Our pupils have enjoyed the opportunity to raise funds this year to provide a life changing football tour for an U17 team of 15 girls from the Indian slums. Our pupils are dedicated to hosting a life changing education and football tour and have held a series of fundraising events throughout the year including a Rough Sleeping Challenge, a 180-mile staff run and a Soul Music Concert. To date, we have raised £7, 095, well over the initial £5,000 target.

OSCAR’s U17 team will immerse themselves in Bradfield culture from Monday 8 – Wednesday 10 October as they work alongside our pupils during lessons and take part in a female empowerment workshop. The following day, the girls will be put through their paces during a training session run by QPR Ladies’ Football Club before taking on Bradfield’s Girls’ 1stXI in a match in the afternoon.

Headmaster Dr Christopher Stevens says, “We are honoured to be welcoming this very special touring party. May they enjoy a fabulous tour and touch the lives of all those they meet.”

The OSCAR Foundation, a not for profit organisation based in Mumbai, uses football as the tool to encourage underprivileged girls and boys to go to school. Of the 4,000 children in the OSCAR family, remarkably 1,400 are girls. OSCAR has one simple rule, ‘No school, No football.’

In slum communities, uneducated parents do not allow their daughters to go to school. Instead, they are made to cook and clean to learn the necessary skills for an illegally early marriage. Youth pregnancies are common. OSCAR aims to stop this cycle by educating and empowering the girls to change their community’s mindset. OSCAR gives them back their future.

OSCAR founder, Ashok Rathod, who set up the foundation aged 18 to serve his own community says the football tour represents “a major step forward not just for OSCAR but for India too. The 2017 boys’ tour proved that exposure to UK culture made an enormously positive impact. With the support of the UK schools we know we can do this.”

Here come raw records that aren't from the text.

Computed values

copper(II) hexafluorotitanate (I4/mmm) was studied in r2SCAN, where its magnetisation equals 0.10 T.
DFT results

Y₃NiZn₃Ge₂ (P6̄2m, no. 189)
functional: r2SCAN
free-carrier plasma energy without interband screening: 2.75 eV
ħω of the lowest plasmon: 14.62 eV
solar absorptance αs (opaque): 49 %
visible light transmittance of a 10 nm film: 21 %
width of the energy range where the principal components of Re ε differ in sign: 0.00 eV
absorptive part ε2 of the interband dielectric function averaged from 800 to 2500 nm: 24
Within BLYP, a (100)-oriented TaIr5 surface [Cmmm, #65] (7.7 Å thick layer) is found to have an electronic density of states near the Fermi level (within about 0.2 eV) of 1.103 states/eV per atom. Within PBEsol, the (11-20) surface of CoAl [P3m1] (5.3 Å film) is found to have a net spin moment of 0.58 μ_B/atom. SnCd2HgS4 [I-4, #82] was studied in HSE06, where its E_form equals -0.42 eV per atom. Ag at the Pd position in HfPd [Cmcm, #63] (1 out of 12) was studied in r2SCAN, where its lattice parameter a equals 3.297 Å, its b lattice parameter equals 10.34 Å, its lattice constant c equals 4.364 Å, its average distance from the dopant site to its 9 nearest neighbors equals 2.868 Å and its relative change in volume per atom equals 0.560 %.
Simulation summary

TiMo [Cmmm] was studied in optB88-vdW, where its bulk modulus equals 180 GPa.
Within DFT (LDA), ZrAl5C6 [C2/m] (+1.5% shear strain between [010] and [001]) is found to have a DOS near EF (about ±0.4 eV) of 0.523 states/eV per atom.
Within MACE-MPA-0 (machine-learned potential), TaNbO5 [Cm] is found to have a cell volume per atom of 19.2 Å3/atom.
Within TASK, hexagonal SrIn₂SbP [P6₃mc] (+0.5% strain applied along the [0001] axis) is found to have a calculated band gap of 0.58 eV.
Within MACE-MPA-0 (machine-learned potential), orthorhombic SrTiO₃ [Imma] is found to have a cell volume per atom of 12.2 Å3/atom. Measurements on SrTiO3 (Pm-3m) find a volume of 11.85 Å³/atom (diffraction).
Within DFT (LDA), orthorhombic KBiTi₂O₆ [Pmm2] (remark: doubtful) is found to have an orientationally averaged effective hole mass (harmonic average) of 1.469 m0.
Within SevenNet-0 (machine-learned potential), zinc-blende Si₀.₅Ge₀.₅ [F4̄3m] is found to have a bulk modulus of 77 GPa.
tetragonal NbP [I4₁md] (ε_biax = -0.8% in the (001) plane) was studied in DFT (PBE), where its strain energy equals 2.345 meV atom⁻¹ and its mean in-plane stress (negative in compression) equals -2.962 GPa.
SnGeSi2N4 [I-4] was studied in DFT (PBEsol), where its cell volume per atom equals 12.5 Å3/atom.
Within DFT (PBE), rhombohedral Zn₃Ga₂O₆ [R3m] (ε_biax = +2% in the (0001) plane) is found to have an a of 3.304 Å, a unit-cell parameter c of 41.48 Å, a mass density of 5.483 g cm⁻³, a mean NN distance of 1.995 Å, a shortest Ga nearest-neighbour distance of 1.908 Å and a first-shell Ga bond distance (max.) of 2.129 Å.
Within DFT (PBEsol), tetragonal ordered Sc₀.₅In₀.₅Co₃N [P4/mmm] (ε_biax = -3% in the (001) plane) is found to have a DOS near EF (about ±0.2 eV) of 0.744 states/eV per atom, a spin polarisation near the Fermi level of -17.53 %, a highest spin moment of any atom of 0.807 μ_B, a strain energy of 26.82 meV atom⁻¹ and a mean in-plane stress (negative in compression) of -13.37 GPa.
Y2PbSnO6 [R-3] was studied in DFT (LDA), where its formation energy per atom equals -2.65 eV per atom.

Computed values

According to DFT-LDA, WVSeTe3 (space group P3m1) (on the lattice of WMoSeTe3) (remark: doubtful) has a near-Fermi-level density of states (DOS, window half-width ≈ 0.2 eV) of 0.401 states/eV per atom and a spin polarization near the Fermi level of -28.03 %.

DFT results

Task: estimate the DFT (PBEsol) result for Au₃Cu (I4/mmm, No. 139).
Answer: volume 15.7 Å³ per atom
Experimentally, Au3Cu (Pm-3m) has a volume of 17.07 Å³/atom (diffraction).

Compound & Symmetry & System & Functional & Remark & Defect formation energy [eV] \\
\hline
In6NP2As3 & P1 & neutral P vacancy (site 1 of 2), 24-atom cell, from the pure elements & mBEEF & doubtful: it includes the strain energy of another functional's geometry & 1.89 \\
rhombohedral Ti₂GaC & R3̄m & neutral titanium-on-gallium antisite defect (TiGa), 28-atom supercell, elemental reference states & HSE06 & doubtful: it includes the strain energy of another functional's geometry & 1.87 \\
monoclinic ScAlN₂ & P2/m & neutral nitrogen vacancy (VN) (site 3 of 4), 24-atom supercell, elemental reference states & PET-OMat-S (machine-learned potential) & - & 3.59 \\
rhombohedral Al₆BP₇ & R3m & neutral aluminum vacancy (VAl) (site 6 of 6), 56-atom supercell, elemental reference states & PBEsol & - & 4.37 \\
monoclinic Ti₅Ta₅W₂ & C2/m & neutral tantalum-on-titanium antisite defect (TaTi) (next to 6 Ta, 4 Ti and 4 W), 36-atom supercell, elemental reference states & r²SCAN & - & -0.13 \\
monoclinic TiNbSi₄ & C2/m & neutral niobium vacancy (VNb), 36-atom supercell, elemental reference states & PBEsol & - & 1.78 \\
trigonal W₃VS₇Te & P3m1 & neutral tungsten vacancy (Vac_W) (site 3 of 3), 36-atom supercell, elemental reference states & vdW-DF-C09 & doubtful: it includes the strain energy of another functional's geometry & 5.89 \\
hexagonal Mg₁₅Sb & P6̄m2 & neutral magnesium vacancy (VMg) (site 5 of 5), 48-atom host supercell, Sb-rich regime & r2SCAN+rVV10 & doubtful: it includes the strain energy of another functional's geometry & 0.76 \\
hexagonal ScZnIn & P6₃mc & neutral scandium vacancy (VSc), 36-atom supercell, elemental reference states & PBEsol & - & 2.74 \\
monoclinic Nb₆Mo₅Pt & C2/m & neutral niobium-on-molybdenum antisite defect (NbMo) (site 3 of 3), 24-atom supercell, elemental reference states & mBEEF & doubtful: it includes the strain energy of another functional's geometry & 0.08 \\
trigonal UPdGa & P31m & neutral gallium vacancy (VGa), 27-atom supercell, elemental reference states & MACE-MPA-0 (machine-learned potential) & - & 2.02 \\
trigonal KBaSb & P31m & neutral barium vacancy (VBa), 27-atom supercell, elemental reference states & MACE-MPA-0 (machine-learned potential) & - & 1.80 \\
InGa2Al3As6 & Pmm2 & neutral As interstitial, 24-atom cell, from the pure elements & SOGGA & - & 2.58 \\
H4CoO2Br2 & C2/m & neutral Co-on-Br antisite, 27-atom cell, from the pure elements & r²SCAN & doubtful: it includes the strain energy of another functional's geometry & 5.73 \\
Ta2PdC & R-3m & neutral Ta vacancy, 28-atom cell, from the pure elements & PBEsol & - & 3.44 \\
Sc5TeSe5 & P-1 & neutral Se vacancy (site 2 of 3), 33-atom cell, from the pure elements & PBEsol & - & 3.89 \\
tetragonal In₅NAs₄ & I4̄ & neutral indium vacancy (VIn) (next to 1 N), 30-atom supercell, elemental reference states & PET-OMat-S (machine-learned potential) & - & 2.97 \\
Sc2Fe3Ir & R-3m & neutral Fe vacancy, 24-atom cell, from the pure elements & PBEsol & - & 2.21 \\
trigonal Cr₃WMo₂C₆ & P3m1 & neutral carbon vacancy (VC) (site 4 of 6), 48-atom supercell, elemental reference states & HSE06 & doubtful: it includes the strain energy of another functional's geometry & 1.97 \\
Sc4InGeC2 & P-6m2 & neutral Ge interstitial, 32-atom cell, from the pure elements & PET-OMat-S (machine-learned potential) & - & 1.43 \\
tetragonal MnAu₅In & P4/mmm & neutral manganese vacancy (VMn), 28-atom supercell, elemental reference states & r²SCAN & - & 0.83 \\
CdZn2S2Te & P3m1 & neutral S vacancy (next to 1 Cd and 3 Zn), 24-atom cell, from the pure elements & LDA & doubtful: it includes the strain energy of another functional's geometry & 3.40 \\
rhombohedral Ga₃Al₄P₆As & R3m & neutral aluminum vacancy (VAl) (site 4 of 4), 42-atom supercell, elemental reference states & WC & doubtful: it includes the strain energy of another functional's geometry & 5.13 \\
rhombohedral Sc₈C₃N & R3̄m & neutral carbon vacancy (VC), 24-atom supercell, elemental reference states & r²SCAN & - & 2.41 \\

Au2Ga5 (001) surface (No. 15), film thickness 9.8 Å | HSE06 | density of states within about 0.2 eV of the Fermi level 0.266 states/eV per atom
BaAuIn2Ge (I4mm) | LDA | density of states within about 0.2 eV of the Fermi level 0.328 states/eV per atom | shear modulus (Hill average) 27.47 GPa | Young's modulus (Hill average) 72.25 GPa | elastic constant C11 85.17 GPa | elastic constant C12 49.67 GPa | elastic constant C13 54.50 GPa
La2AgSi2 (010) surface (No. 12), film thickness 8.9 Å | MS-PBEl | density of states within about 0.2 eV of the Fermi level 0.769 states/eV per atom
Zr2NbSi2 (101) surface (No. 127), film thickness 11.4 Å | r²SCAN+D3(BJ)-ATM | density of states within about 0.2 eV of the Fermi level 0.563 states/eV per atom
ZrTi4Ir (100) surface (No. 12), film thickness 8.1 Å | HSE06 | density of states within about 0.2 eV of the Fermi level 0.640 states/eV per atom
Ni5GaSe2 (No. 139), atomically thin sheet, 2-layer | HSE06 | density of states within about 0.2 eV of the Fermi level 0.302 states/eV per atom
Gd2CoAl4Ge2 (100) surface (No. 139), film thickness 4.1 Å | PBEsol | density of states within about 0.2 eV of the Fermi level 0.863 states/eV per atom | spin polarisation near the Fermi level -36.26 % | largest spin moment on one atom 7.022 μB
Sc2PdAu (110) surface (No. 123), film thickness 4.7 Å | HISS | density of states within about 0.2 eV of the Fermi level 0.658 states/eV per atom
Ta4In (C2/m), (100) surface, 13.5 Å film | PBEsol | density of states within about 0.2 eV of the Fermi level 1.117 states/eV per atom
ScAg3Zn2 (10-10) surface (No. 194), film thickness 3.9 Å | r²SCAN (remark: doubtful) | density of states within about 0.2 eV of the Fermi level 0.544 states/eV per atom
TiBiSe2 (11-20) surface (No. 187), film thickness 7.0 Å | BEEF-vdW | density of states within about 0.2 eV of the Fermi level 0.450 states/eV per atom | largest spin moment on one atom 0.004 μB
Sr2Pd3 (110) surface (No. 64), film thickness 7.2 Å | HSE06 | density of states within about 0.2 eV of the Fermi level 0.295 states/eV per atom
Ti2Ni2Sn (P42/mnm), (100) surface, 13.5 Å film | PBEsol | density of states within about 0.2 eV of the Fermi level 0.728 states/eV per atom
LaTa2Fe3 (110) surface (No. 123), film thickness 4.3 Å | HSE06 | density of states within about 0.2 eV of the Fermi level 0.481 states/eV per atom | spin polarisation near the Fermi level -33.58 % | largest spin moment on one atom 2.675 μB
TiNbWAl (F-43m), (110) surface, 9.0 Å film | PBEsol | density of states within about 0.2 eV of the Fermi level 0.744 states/eV per atom
LaCu2, slab model of the (110) surface, film thickness ~13 Å | vdW-DF-cx | density of states within about 0.2 eV of the Fermi level 0.697 states/eV per atom
TaRuCo2 (100) surface (No. 139), film thickness 5.5 Å | v2-sregTM | density of states within about 0.2 eV of the Fermi level 1.461 states/eV per atom
TaNb6Ru7 (C2/m), (110) surface, 8.5 Å film | PBEsol | density of states within about 0.2 eV of the Fermi level 0.818 states/eV per atom
Gd2AgZn (110) surface (No. 123), film thickness 5.1 Å | BEEF-vdW | density of states within about 0.2 eV of the Fermi level 2.191 states/eV per atom | spin polarisation near the Fermi level -27.73 % | largest spin moment on one atom 6.830 μB
TiMoSn (I4/mmm), (110) surface, 6.7 Å film | SCAN+rVV10 | density of states within about 0.2 eV of the Fermi level 1.008 states/eV per atom
MgTi2Mo (P4/mmm), (110) surface, 4.5 Å film | PBEsol | density of states within about 0.2 eV of the Fermi level 1.149 states/eV per atom
HfAuAl (10-10) surface (No. 189), film thickness 17.5 Å | AM05 | density of states within about 0.2 eV of the Fermi level 0.545 states/eV per atom
Zr2RhAu6 (001) surface (No. 12), film thickness 12.5 Å | WC | density of states within about 0.2 eV of the Fermi level 0.538 states/eV per atom
HfTi2Te6 (P-31m), sheet, 4 layers | LDA | density of states within about 0.2 eV of the Fermi level 0.498 states/eV per atom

First-principles data

We ran GGA-PBEsol on Rb₂Na₂ZrS₃Se (space group P1, no. 1) (constrained to the Cs₂Na₂ZrS₃Se lattice) and found that its εs is 7.3. We ran HSE on Hg3STe2 (space group Imm2) and found that its formation energy per atom is -0.25 eV per atom. When LiInSSe (space group I2₁2₁2₁, no. 24) (uniaxially strained by +3% along [100]) is calculated with r²SCAN, the lattice parameter along the a axis is 5.958 angstrom, the cell length b is 5.863 angstrom, the lattice parameter c is 11.32 angstrom, the D_calc is 3.911 g/cm^3, the mean nearest-neighbour (NN) spacing is 2.495 angstrom and the minimum first-shell distance around Se is 2.562 angstrom. We ran HISS on FeCo (space group Amm2, no. 38) (remark: doubtful: it relaxed to a cell whose proportions differ from the given one's by over 8%) and found that its near-Fermi-level density of states (DOS, window half-width ≈ 0.4 eV) is 0.201 states/eV per atom, its spin polarisation in the vicinity of the Fermi level is 3.46 %, its maximum site-projected spin moment is 3.274 μ_B and its enthalpy of mixing ΔH_mix with respect to pure P63/mmc cobalt and P63/mmc iron is -1386 meV/atom. Experimentally, FeCo (ordered CsCl type, Pm-3m) has an ordered moment of 3.05 μB (for Fe, approximate). When Sc₃SeP₂ (space group Immm, no. 71) is calculated with r²SCAN, the mean atomic volume is 19.3 Å3/atom. When Ge₉C (space group R3m, no. 160) (+1.6% [0001] uniaxial strain, lateral dimensions fixed) is calculated with GGA-PBEsol (remark: without LO-TO splitting), the maximum zone-center phonon frequency (no LO-TO splitting) is 604 cm^-1. We ran r²SCAN+D4 on Al₃BN₄ (space group P4̄3m, no. 215) (at 3 GPa) and found that its mean atomic volume is 9.0 Å3/atom. We ran MACE-MPA-0+D3(BJ) (machine-learned potential) on Al₂TaNbO₈ (space group Immm, no. 71) and found that its mean atomic volume is 10.5 Å3/atom.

The girls are the first members of their families to own a passport and travel and it is some achievement to have secured passports, UK visas and funding. The support of the British Deputy High Commission in Mumbai, Steppes Travel, six leading Independent UK schools, including Bradfield College, and the involvement of an estimated 4,000 pupils in the UK has made this possible.

“The children selected for the OSCAR tour come from very poor uneducated families”, says Tour Organiser, Lucinda Sowerbutts. “Some of the girls have very harrowing personal stories and they live in basic houses with no running water or bathroom. There are 100 toilets for 60,000 people. They lead very tough lives. This opportunity is a lifeline. Working in the community, I can see for myself the positive impact. The host schools will learn and benefit as much as the OSCAR team. Everyone’s a winner.”